2. A career in space is not science fiction: Canada employs thousands of people in the Space industry

3. We learn best when we are engaged - careers in space are not desk jobs!
Get students involved in hands on activities inside the classroom and beyond via science centres, science fairs, get students involved in these fantastic learning opportunities. If you cannot get to Montreal, you can learn about these resources and use them through videoconferencing

4. A Career in Space is Challenging
Astronauts take inspiration from JF Kennedy, 'we chose to go to the moon, not because it is easy, but because it is hard (get rest of the quote)
We choose to go to the moon. We choose to go to the moon... (interrupted by applause) we choose to go to the moon in this decade and do the other things, not because they are easy, but because they are hard, because that goal will serve to organize and measure the best of our energies and skills, because that challenge is one that we are willing to accept, one we are unwilling to postpone, and one which we intend to win, and the others, too.

5. Failure is not an option – speed of events and decisions, using expensive equipment, astronauts operate on behalf of researchers who have spent years designing their experiments, just like failure is not an option for students at exam time, at high school graduation, and so on, failure is not an option.
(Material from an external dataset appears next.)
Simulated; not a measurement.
{"formula": "TaNb4W3", "space_group": "Pmna", "property": "relaxed structure and formation energy", "method": {"name": "r²SCAN", "program": "dft", "known_error": "On alloys and other crystals with few anions or none in our tests, it missed measured formation enthalpies by 0.05 eV per atom and volumes by 1.5% on average. Its competing phases and elements may have used any of our builds. Put on one zero, their energies agreed within 0.13 meV per atom in nine of ten, but about one magnetic run in fifty ended in another state."}, "notes": ["A learned potential took the relaxation's first steps, and DFT finished it. No distortion of lower symmetry was looked for, except any that an order of spins or orbitals brings, so the crystal may be unstable against one.", "The values with spin–orbit coupling rest on a further run, with no atom moved. All the others leave it out.", "The hull is built from a list of measured and predicted phases of these elements, in the same method. Most of those were relaxed by a learned potential and then loosely by DFT, which in a few left the potential's cell as it was.", "In our tests the cohesive energies of 22 transition metals missed by 0.4 eV per atom on average, and a compound carries its elements' errors in proportion.", "The states at the Fermi level are averaged over about 0.1 eV.", "A label such as Nb1 counts that element's sites, in the structure's order.", "The formation energy is relative to bcc Ta, bcc Nb and bcc W.", "Our list of phases has no other structure of this formula, so none was compared."], "structure": {"cell": {"a": 6.462, "b": 6.49, "c": 6.503}, "sites": [["Ta", "2a", 0, 0, 0], ["Nb", "2b", 0.5, 0, 0], ["Nb", "2c", 0.5, 0.5, 0], ["Nb", "4g", 0.25, 0.2547, 0.25], ["W", "2d", 0, 0.5, 0], ["W", "4g", 0.25, 0.7468, 0.25]], "relaxed_in": "r²SCAN", "before_relaxation": {"source": "a calculated one from the Alexandria database", "space_group": "Pmna", "cell": {"a": 6.511, "b": 6.525, "c": 6.51}, "sites": [["Ta", "2a", 0, 0, 0], ["Nb", "2b", 0.5, 0, 0], ["Nb", "2c", 0.5, 0.5, 0], ["Nb", "4g", 0.25, 0.2542, 0.25], ["W", "2d", 0, 0.5, 0], ["W", "4g", 0.25, 0.747, 0.25]]}}, "values": {"formation_energy_eV_per_atom": -0.031, "energy_above_hull_meV_per_atom": 28, "cohesive_energy_eV_per_atom": 7.23, "band_gap_eV": 0.0, "states_at_fermi_level_per_eV_per_atom": 0.91, "unenhanced_sommerfeld_coefficient_mJ_per_K2_per_mol_of_atoms": 2.15, "density_g_per_cm3": 13.44, "volume_Å3_per_atom": 17.05, "magnetic_order": "none", "formation_energy_with_spin_orbit_eV_per_atom": -0.025, "band_gap_with_spin_orbit_eV": 0.0, "states_at_fermi_level_with_spin_orbit_per_eV_per_atom": 0.91, "dimensions_of_bonding": 3, "is_polar": false, "nearest_neighbours_Å": {"Nb–Nb": 2.79, "Nb–W": 2.79, "W–W": 2.8, "Ta–W": 2.82}, "neighbours": {"Ta": "6 W (4 at 2.82 and 2 at 3.25 Å) and 8 Nb (4 at 2.83, 2 at 3.23 and 2 at 3.25 Å)", "Nb1": "4 W at 2.82 Å, 6 Nb (4 at 2.83 and 2 at 3.25 Å) and 4 Ta (2 at 3.23 and 2 at 3.25 Å)", "Nb2": "6 Nb (4 at 2.79 and 2 at 3.25 Å) and 8 W (4 at 2.80, 2 at 3.23 and 2 at 3.25 Å)", "Nb3": "6 Nb (2 at 2.79, 2 at 2.83 and 2 at 3.23 Å), 6 W (2 at 2.79 and 4 at 3.19 to 3.30 Å) and 2 Ta at 2.83 Å", "W1": "8 Nb (4 at 2.79, 2 at 3.23 and 2 at 3.25 Å), 4 W at 2.80 Å and 2 Ta at 3.25 Å", "W2": "4 W (2 at 2.80 and 2 at 3.23 Å), 8 Nb (4 at 2.80 to 2.82 and 4 at 3.19 to 3.30 Å) and 2 Ta at 2.82 Å"}, "lowest_mixture_of_other_formulas": [{"formula": "TaW2", "space_group": "I4/mmm", "share_of_atoms": 0.375, "formation_energy_eV_per_atom": -0.119, "structure_is_from": "OQMD"}, {"formula": "Nb", "share_of_atoms": 0.375}, {"formula": "NbW", "space_group": "Fd-3m", "share_of_atoms": 0.25, "formation_energy_eV_per_atom": -0.058, "structure_is_from": "OQMD"}], "energy_above_that_mixture_meV_per_atom": 28}, "notes_on_the_results": {"notes": ["The relaxed crystal is itself among the listed phases, one from Alexandria.", "No lower state came from starting with parallel or opposed spins."]}, "run_times": {"relaxation_and_ground_state": ["The learned potential PET-MAD, first guess at the structure, which DFT may not use (16 atoms): 10 s on 4 vCPUs (AMD EPYC).", "r²SCAN single point, 2 runs (16 atoms): 15 s (128 k-points, light settings) and 22 s (36 k-points, spin-polarised) on 4 vCPUs (Intel Xeon).", "r²SCAN single point, 19 runs (16 atoms): from 10 s to 44 s (both of those: 128 k-points, spin-polarised, light settings) on 16 vCPUs (Intel Xeon), summing to 6.3 min.", "r²SCAN relaxation, 2 runs (16 atoms, 5 steps): 18 s (128 k-points) and 38 s (320 k-points) on 16 vCPUs (Intel Xeon).", "r²SCAN single point with band energies (16 atoms, 200 k-points, bands at 158 k-points): 17 s on 16 vCPUs (Intel Xeon).", "r²SCAN single point with density of states (16 atoms, 5×5×5 k-mesh, 10×10×10 k-mesh for the density of states): 49 s on 16 vCPUs (Intel Xeon).", "r²SCAN+SOC single point with density of states (16 atoms, 5×5×5 k-mesh, 10×10×10 k-mesh for the density of states): 1.7 min on 16 vCPUs (Intel Xeon).", "Together these used 2.7 vCPU-hours."]}}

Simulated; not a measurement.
{"formula": "CdAl3(BO3)4", "space_group": "R32", "property": "electric field gradients and quadrupole couplings", "method": {"name": "r²SCAN", "program": "dft", "known_error": "In our tests on 74 crystals, none a known magnet or with a U, 83 quadrupole couplings lay typically 10% from the measured ones, but small ones can be far off, and in four salts with nearly degenerate d orbitals Fe's Mössbauer splittings were mostly 1.6 to 3 times too large."}, "notes": ["The gradients are for atoms at rest. Vzz is the tensor's principal value of largest size. A coupling is the size of eQVzz/h, for the isotope's tabulated quadrupole moment Q (Stone, IAEA, INDC(NDS)-0833, 2021). A site's number counts its element's sites in the structure's order.", "The gradients are those of the magnetic state, whose order, uneven filling of the orbitals or slight distortion can give a site a gradient or an asymmetry that the structure's symmetry forbids. Where it makes a site's atoms differ, the largest is given. An NQR line leaves out the hyperfine field of that order, which would split it.", "The remaining notes are on the crystal's structure and ground state.", "Without a U, r²SCAN can turn an insulating oxide or halide with moments into a metal.", "r²SCAN can give a metal moments that are too large, or that the real one lacks, and can choose the wrong order."], "caution": "Some of these results are doubtful; see the notes after them.", "structure": {"cell": {"a": 9.276, "c": 7.245}, "sites": [["Cd", "3a", 0, 0, 0], ["Al", "9d", 0.5579, 0, 0], ["B", "3b", 0, 0, 0.5], ["B", "9e", 0.4433, 0, 0.5], ["O", "9e", 0.5914, 0, 0.5], ["O", "9e", 0.8519, 0, 0.5], ["O", "18f", 0.0348, 0.2208, 0.189]], "relaxed_in": "r²SCAN", "starting_structure": "a calculated one from the Alexandria database"}, "values": {"sites": {"Cd": {"Vzz_1e21_V_per_m2": -2.05, "asymmetry": 0.0}, "Al": {"Vzz_1e21_V_per_m2": 0.86, "asymmetry": 0.31, "Vzz_axis": "at 79° to its shortest bond (to O)", "isotope": "27Al", "quadrupole_coupling_size_MHz": 3.06, "highest_NQR_line_MHz": 0.9}, "B1": {"Vzz_1e21_V_per_m2": 3.0, "asymmetry": 0.0, "isotope": "11B", "quadrupole_coupling_size_MHz": 2.94, "highest_NQR_line_MHz": 1.47}, "B2": {"Vzz_1e21_V_per_m2": 2.82, "asymmetry": 0.04, "isotope": "11B", "quadrupole_coupling_size_MHz": 2.77, "highest_NQR_line_MHz": 1.38}, "O1": {"Vzz_1e21_V_per_m2": -6.43, "asymmetry": 0.84, "isotope": "17O", "quadrupole_coupling_size_MHz": 3.98, "highest_NQR_line_MHz": 1.08}, "O2": {"Vzz_1e21_V_per_m2": -6.05, "asymmetry": 0.87, "isotope": "17O", "quadrupole_coupling_size_MHz": 3.74, "highest_NQR_line_MHz": 1.01}, "O3": {"Vzz_1e21_V_per_m2": -5.18, "asymmetry": 0.77, "isotope": "17O", "quadrupole_coupling_size_MHz": 3.21, "highest_NQR_line_MHz": 0.882}}}, "ground_state": {"method": "r²SCAN", "program": "dft", "energy_above_hull_meV_per_atom": 34, "magnetic_order": "ferromagnetic", "kind_of_order_is_decided_in_this_method": false}, "notes_on_the_results": {"notes": ["By Löwdin's projections, Al's p orbital along the axis of Vzz holds 0.39 electrons, and the two across it 0.41 each on average. These counts move charge from anions to cations, so they compare only between sites with like neighbours, and to about 0.03 electron. In our tests an imbalance of under 0.2 electron followed the gradient poorly.", "At Cd, B1, B2, O1, O2 and O3, a coarser mesh of k-points may change the gradient by up to a quarter, or by 0.04 × 10²¹ V/m² where it is small.", "Where the asymmetry is near 1, Vzz's sign and axis say little.", "The remaining notes are on the crystal's structure and ground state.", "The magnetic order is undecided, since a rougher run with opposed spins, which are slight within the atomic spheres, ended near or below parallel spins and wasn't followed up.", "The ground state's Fermi level lies about 0.2 eV below a gap of about 4.8 eV, with 1 hole between them for every 20 atoms. A functional without exact exchange, or a high symmetry, can spread out a carrier that the real crystal traps."]}, "run_times": {"this_property": ["r²SCAN single point with electric field gradients, 2 runs (20 atoms, spin-polarised): 45 s (540 k-points) and 90 s (11×11×11 k-mesh) on 16 vCPUs (Intel Xeon).", "r²SCAN single point (20 atoms, 540 k-points, spin-polarised): 39 s on 16 vCPUs (Intel Xeon).", "Together these used 46 vCPU-minutes."]}}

6. We go to school to learn how to learn
The door to opportunity only opens when students acquire the needed knowledge, skills and attitudes - there are specific ksa's that scientists and astronauts need to be successful. Astronauts need to understand very complicated systems, machines, vehicles; the space station is complex on another level of magnitude.
- Willingness to undergo advanced training on an lifelong learning basis; massive amounts of information need to be acquired in a short period of time

7. You don't have to be a geek to love math and science
We do wear white lab coats, but we also wear backpacks, space suits, hiking shoes; we love going to work, and get new challenges each day, every day is different.

8. Practice makes perfect
The bulk of an astronaut’s time is spent learning and practicing for the mission, and preparing for optimal and off-optimal outcomes, unanticipated events
Simulations - practice, doing procedures over and over to get it perfect

9. Its more fun to work in a group than to work alone
Attitude - decisiveness, team work, persistence
This is the most important competency of the three - you can always learn the knowledge and skills to do the job, but not everyone can learn the attitude needed to do the job well and be successful.
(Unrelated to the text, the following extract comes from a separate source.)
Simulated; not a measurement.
{"property": "segregation of a dopant, solute or vacancy to a planar fault", "host": "InN", "host_structure": "wurtzite", "fault": "I2 stacking fault on (0 0 0 1)", "guest": "As on a site of N, neutral", "series": ["Guests on sites of N at the I2 stacking fault on (0 0 0 1) in wurtzite InN"], "definition": "A segregation energy is that of the cell with the guest at a site, less that with it at the reference, 11.1 Å from the fault's middle. A negative one means that the fault binds the guest. The record is for this charge alone, which needn't be the stable one.", "method": "r²SCAN, with plane waves and PAW, in a fixed periodic cell of 192 sites, in which the faults lie 23 Å apart and the guest 12.3 Å from its images. The learned potential PET-MAD, which knows no charge, relaxed 24 starts, with the guest or its neighbours pushed off each site. r²SCAN relaxed every atom, from each ideal site, shaken and without symmetry. The plane waves faded out smoothly about a cutoff of 510 eV, with Gaussian smearing of 0.01 eV, and energies are taken to zero width. The k-mesh was 2×2×1, shifted off Γ. The DFT code's search for lower electronic states ran on each final structure, and included magnetic ones. HSE06 and PBEsol repeated the main sites as single points on r²SCAN's structures, at 480 and 480 eV. The structures were scaled by 0.998 for PBEsol, which brings the pure host to that functional's own volume. There is no spin–orbit coupling, and no vibration or temperature. Neighbours are listed out to 2.64 Å, or to 1.22 times the nearest one's distance if that is more.", "known_errors": "No segregation energy has been checked against a measurement. Wider or longer cells moved ten guests' energies by 0.003 eV (3%) on average, and at most by 0.019. A search with about three times the starts, and harder shakes, changed one of 32 cases drawn at random by over 0.01 eV: an interstitial H, by 0.08. None of those guests had a lone pair.", "segregation_energy_on_the_site_nearest_the_fault's_middle_eV": {"r2SCAN": -0.145, "HSE06": -0.161, "PBEsol": -0.123}, "agreement": "The methods agree on the sign. They span 0.038, or 27% of their mean size.", "sites": [{"height_ang": -0.35, "segregation_energy_eV": {"r2SCAN": -0.145, "HSE06": -0.161, "PBEsol": -0.123}, "r2SCAN": {"without_the_guest": {"stacking": "cubic", "neighbours_ang": "3 In at 2.166, 1 In at 2.174", "bader_charge_e": -1.53}, "neighbours_ang": "3 In at 2.492, 1 In at 2.509", "move_off_the_site_ang": 0.02, "bader_charge_e": -0.98, "gap_on_a_mesh_that_misses_the_band_edges_eV": 1.07}}, {"height_ang": 2.52, "segregation_energy_eV": {"r2SCAN": -0.072, "HSE06": -0.081, "PBEsol": -0.06}, "r2SCAN": {"without_the_guest": {"stacking": "cubic", "neighbours_ang": "3 In at 2.164, 1 In at 2.174", "bader_charge_e": -1.54}, "neighbours_ang": "3 In at 2.492, 1 In at 2.500", "move_off_the_site_ang": 0.02, "bader_charge_e": -1.0, "gap_on_a_mesh_that_misses_the_band_edges_eV": 1.12}}, {"height_ang": -3.22, "segregation_energy_eV": {"r2SCAN": -0.069}, "r2SCAN": {"without_the_guest": {"stacking": "hexagonal", "neighbours_ang": "4 In at 2.165", "bader_charge_e": -1.54}, "neighbours_ang": "3 In at 2.490, 1 In at 2.509", "move_off_the_site_ang": 0.01, "bader_charge_e": -1.0, "gap_on_a_mesh_that_misses_the_band_edges_eV": 1.01}}, {"height_ang": 5.39, "segregation_energy_eV": {"r2SCAN": 0.008}, "r2SCAN": {"without_the_guest": {"stacking": "hexagonal", "neighbours_ang": "3 In at 2.162, 1 In at 2.168", "bader_charge_e": -1.55}, "neighbours_ang": "3 In at 2.491, 1 In at 2.500", "move_off_the_site_ang": 0.02, "bader_charge_e": -1.02, "gap_on_a_mesh_that_misses_the_band_edges_eV": 1.13}}, {"height_ang": -8.95, "segregation_energy_eV": {"r2SCAN": 0.0}, "r2SCAN": {"without_the_guest": {"stacking": "hexagonal", "neighbours_ang": "3 In at 2.163, 1 In at 2.168", "bader_charge_e": -1.55}, "neighbours_ang": "3 In at 2.491, 1 In at 2.506", "move_off_the_site_ang": 0.03, "bader_charge_e": -1.01, "gap_on_a_mesh_that_misses_the_band_edges_eV": 1.03}}, {"height_ang": 11.12, "role": "the reference", "stands_at_eV": 0.0, "r2SCAN": {"without_the_guest": {"stacking": "hexagonal", "neighbours_ang": "3 In at 2.163, 1 In at 2.168", "bader_charge_e": -1.55}, "neighbours_ang": "3 In at 2.491, 1 In at 2.506", "move_off_the_site_ang": 0.03, "bader_charge_e": -1.01, "gap_on_a_mesh_that_misses_the_band_edges_eV": 1.06}}], "change_in_the_fault's_energy_for_each_percent_of_those_sites_mJ_per_m2": {"about": "It's an estimate for dilute guests spread at random, with no segregation. One part sums the energies on the 4 atomic planes of N nearest the fault, and is uncertain by about 0.3, from the reference alone. The other is from the fault's own stress, as each per cent changes the lattice by +0.201%, taken as alike along all axes.", "r2SCAN": -1.9, "its_parts": {"from_the_sites": -4.1, "from_the_lattice": 2.2}}, "relaxation_volume_at_the_reference_from_the_cell's_pressure_r2SCAN_ang3": 18.9, "clean_fault_r2SCAN": {"energy_mJ_per_m2": 83.4, "expansion_along_the_normal_ang": 0.038, "volume_for_each_site_ang3": 15.62}, "perfect_crystal_r2SCAN": {"space_group": "P6_3mc (186)", "unstrained_cell_to_which_the_indices_refer": {"a_ang": 3.548, "b_ang": 3.548, "c_ang": 5.722, "alpha": 90.0, "beta": 90.0, "gamma": 120.0}, "bulk_modulus_at_fixed_shape_and_sites_GPa": 140, "unstrained_gap_eV": 0.08}, "structures_r2SCAN": {"about": "The atoms are those nearest the guest, in Å from it, with z along the fault's normal.", "cell_ang": [[10.643, -6.145, 0.0], [0.0, 12.289, 0.0], [-1.774, -1.024, 22.926]], "at_a_height_of_-0.35_ang": ["As 0.000 0.000 0.000", "In 2.032 1.173 0.839", "In -0.001 -2.346 0.839", "In -2.032 1.172 0.839", "In 0.000 0.000 -2.509", "N 0.000 2.111 -2.941", "N 1.828 -1.056 -2.941", "N -1.828 -1.056 -2.942", "N -1.829 3.152 0.023", "N 1.829 3.153 0.024", "N 3.645 0.007 0.024", "N 1.815 -3.160 0.023", "N -1.816 -3.161 0.023", "N -3.646 0.007 0.023", "N 1.828 1.055 2.992", "N -0.001 -2.112 2.992", "N -1.830 1.055 2.992"], "at_the_reference": ["As 0.000 0.000 0.000", "In -2.030 -1.172 0.843", "In 0.001 2.344 0.843", "In 2.030 -1.171 0.843", "In 0.000 0.000 -2.506", "In 0.000 0.000 3.537", "N -1.826 -1.054 -2.940", "N 1.827 -1.054 -2.940", "N 0.001 2.109 -2.940", "N -1.832 -3.149 0.030", "N 1.832 -3.149 0.031", "N -3.643 -0.012 0.030", "N -1.811 3.161 0.031", "N 1.812 3.162 0.031", "N 3.644 -0.012 0.031", "N -1.822 -1.052 2.985", "N 0.001 2.104 2.986", "N 1.823 -1.052 2.986"]}, "run_times": ["r²SCAN relaxation of the perfect crystal, in the DFT code (4 atoms): 14 s on 8 vCPUs (AMD EPYC).", "r²SCAN relaxation of a fault, with single points of it and of the perfect crystal, in the DFT code (16 atoms): 78 s on 16 vCPUs (AMD EPYC).", "a search of a guest's sites and forms on the learned potential PET-MAD (192 atoms): 131 s on 16 vCPUs (AMD EPYC).", "r²SCAN runs of the wide cell without a guest, in the DFT code, 2 runs (192 atoms): 42 to 160 s each on 16 vCPUs (AMD EPYC, Intel Xeon).", "r²SCAN relaxation and single point of a guest at one site, in the DFT code, 6 runs (192 atoms): 382 to 645 s each on 16 vCPUs (AMD EPYC, Intel Xeon).", "HSE06 single points on r²SCAN's structures, in the DFT code (192 atoms): 82 s on one H100.", "PBEsol search for the perfect crystal's volume, in the DFT code (4 atoms): 5 s on 8 vCPUs (AMD EPYC).", "PBEsol single points on r²SCAN's structures, in the DFT code, 3 runs (192 atoms): 375 to 504 s each on 16 vCPUs (Intel Xeon, Intel Xeon 6975P-C)."]}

10. People are more interesting than facts
Students want to learn about the people who have made a difference, the explorers and inventors, and what attitudes and skills were necessary, instead of just the events and accomplishments - kids are inspired and learn from the dispositions, the attitudes, the people themselves, who they were.

11. opportunities are built upon a strong educational foundation
the next generation of space workers are in today's classrooms - so, teachers have an awesome responsibility to inspire the next generation of explorers, inventors and astronauts.
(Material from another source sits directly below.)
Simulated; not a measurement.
{"formula": "Rb2MoSe3", "space_group": "C2/m", "property": "relaxed structure and formation energy", "method": {"name": "r²SCAN+rVV10", "program": "dft"}, "notes": ["A learned potential took the relaxation's first steps, and DFT finished it. No distortion of lower symmetry was looked for, except any that an order of spins or orbitals brings, so the crystal may be unstable against one.", "The hull is built from a list of measured and predicted phases of these elements, in the same method. Most of those were relaxed by a learned potential and then loosely by DFT, which in a few left the potential's cell as it was.", "In our tests the cohesive energies of 22 transition metals missed by 0.4 eV per atom on average, and a compound carries its elements' errors in proportion.", "A label such as Rb1 counts that element's sites, in the structure's order.", "The formation energy is relative to bcc Rb, bcc Mo and trigonal Se.", "Our list of phases has no other structure of this formula, so none was compared.", "Without a U, the gap in r²SCAN+rVV10 of a compound with moments on an open d shell can be several times too narrow.", "r²SCAN+rVV10 can choose the wrong magnetic order, or give one to a crystal that really has none."], "structure": {"cell": {"a": 13.753, "b": 7.239, "c": 9.952, "beta": 124.51}, "sites": [["Rb", "4i", 0.087, 0, 0.3665], ["Rb", "4i", 0.2996, 0, 0.1839], ["Mo", "4i", 0.3938, 0, 0.8356], ["Se", "4g", 0, 0.231, 0], ["Se", "4i", 0.2001, 0, 0.7746], ["Se", "4i", 0.391, 0, 0.5957]], "relaxed_in": "r²SCAN+rVV10", "before_relaxation": {"source": "a calculated one from the Open Quantum Materials Database", "space_group": "C2/m", "cell": {"a": 14.181, "b": 7.295, "c": 10.237, "beta": 125.88}, "sites": [["Rb", "4i", 0.0866, 0, 0.3683], ["Rb", "4i", 0.3034, 0, 0.1869], ["Mo", "4i", 0.3947, 0, 0.8389], ["Se", "4g", 0, 0.2283, 0], ["Se", "4i", 0.2051, 0, 0.7815], ["Se", "4i", 0.3925, 0, 0.6047]]}}, "values": {"formation_energy_eV_per_atom": -0.996, "energy_above_hull_meV_per_atom": 42, "cohesive_energy_eV_per_atom": 3.62, "band_gap_eV": 0.46, "gap_is_direct": false, "least_direct_gap_eV": 0.5, "density_g_per_cm3": 4.1, "volume_Å3_per_atom": 34.02, "magnetic_order": "antiferromagnetic", "kind_of_order_is_decided_in_this_method": true, "net_moment_μB_per_formula_unit": 0.0, "dimensions_of_bonding": 3, "is_polar": false, "nearest_neighbours_Å": {"Mo–Se": 2.37, "Rb–Se": 3.36}, "neighbours": {"Rb1": "7 Se at 3.36 to 3.63 Å", "Rb2": "7 Se at 3.49 to 3.82 Å [2 more Se at 4.52 Å]", "Mo": "4 Se (2 at 2.37 and 2 at 2.43 Å) and 1 Mo at 2.90 Å [MoSe₄ tetrahedron]", "Se1": "2 Mo at 2.43 Å (73° apart) and 4 Rb (2 at 3.55 and 2 at 3.82 Å)", "Se2": "1 Mo at 2.37 Å and 5 Rb at 3.36 to 3.64 Å", "Se3": "1 Mo at 2.37 Å and 5 Rb at 3.45 to 3.63 Å"}, "lowest_mixture_of_other_formulas": [{"formula": "Rb3MoSe4", "space_group": "Pnma", "share_of_atoms": 0.849, "formation_energy_eV_per_atom": -1.078, "structure_is_by_analogy": true}, {"formula": "RbMo3Se3", "space_group": "P6_3/m", "share_of_atoms": 0.106, "formation_energy_eV_per_atom": -0.839, "structure_is_from": "the Materials Project"}, {"formula": "MoSe2", "space_group": "R3m", "share_of_atoms": 0.045, "formation_energy_eV_per_atom": -0.754, "structure_is_from": "the Materials Project"}], "energy_above_that_mixture_meV_per_atom": 42}, "notes_on_the_results": {"notes": ["Through its 4 Se, Mo shares an edge with 1 Mo. That count leaves out Rb.", "The band gap is indirect, from the zone-boundary point k = (1, 0, 0) to the zone-boundary point k = (1, 0, −0.5). The least direct gap lies at the zone-boundary point k = (1, 0, −0.5). Here k is in the reciprocal axes of the conventional cell."], "on_the_method": {"known_error": "On compounds with a large volume per atom in our tests, it missed measured formation enthalpies by 0.06 eV per atom and volumes by 1.7% on average. Its competing phases and elements may have used any of our builds. Put on one zero, their energies agreed within 0.13 meV per atom in nine of ten, but about one magnetic run in fifty ended in another state."}}, "run_times": {"relaxation_and_ground_state": ["The learned potential PET-MAD, first guess at the structure, which DFT may not use (12 atoms): 15 s on 4 vCPUs (AMD EPYC).", "r²SCAN+rVV10 single point, 2 runs (12 atoms, 30 k-points, spin-polarised): 36 to 51 s each on 4 vCPUs (Intel Xeon).", "r²SCAN+rVV10 single point, 14 runs: from 11 s (12 atoms, 96 k-points, light settings) to 78 s (24 atoms, 54 k-points, spin-polarised, light settings) on 16 vCPUs (Intel Xeon), summing to 7.5 min.", "r²SCAN+rVV10 relaxation, 4 runs (12 atoms): from 20 s (100 k-points, 5 steps) to 47 s (108 k-points, spin-polarised, 7 steps) on 16 vCPUs (Intel Xeon), summing to 2.3 min.", "r²SCAN+rVV10 single point with band energies, 2 runs (12 atoms, 100 k-points, spin-polarised): 29 s (bands at 38 k-points) and 83 s (bands at 108 k-points) on 16 vCPUs (Intel Xeon).", "Together these used 3.2 vCPU-hours."]}}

Gesture and Object Based Technology

Dr. David Merrill, co-founder and president of Sifteo, was the first keynote at Alberta Education's Emerge Conference 2010 in Banff, Alberta.

Powerful Ideas David shared:

Key idea: it can take TIME to refine and improve how we use a powerful technology.
- Computer Mouse - a great idea that lasted over 40 years, from Englebart's (1968) original mouse, to the iMac mouse (1995), and latest wireless and gesture mice. Supports a range of interactions, and is also limited.
- Theremin (1928), gesture controlled pitch and volume, to O'Modhrain (2000), Stanford, who explored haptic feedback to increase playability of the Theremin, to the Wii (2006), to the Ocarina (2010), and the iPhone that supports multi-touch.
 - Videogames, Damien Lopez (2008) worked on a taxonomy of game controllers, and the types of interaction they support.

Key idea: Why our tools matter: they are objects that help us to think (Draws upon Seymour Papert's seminal work on "objects to think with"). Trying many alternatives with a minimum of effort increases our good solutions and enables us to explore problems more fully.
- Rapid prototyping, Experimentation, expression
- Access to tools matters - anytime access allows us to try more possibilities, to rethink the problems themselves

Key idea: Siftables:  Play, Learn, Create
- Key advances: multiperson, more mobile, 3D spatial, 2-handed all fingers bodily interaction, tangible: cognitively beneficial
- Object-based, gesture-based interaction with computers

David Merrill's TedTalk - demonstration of Siftables.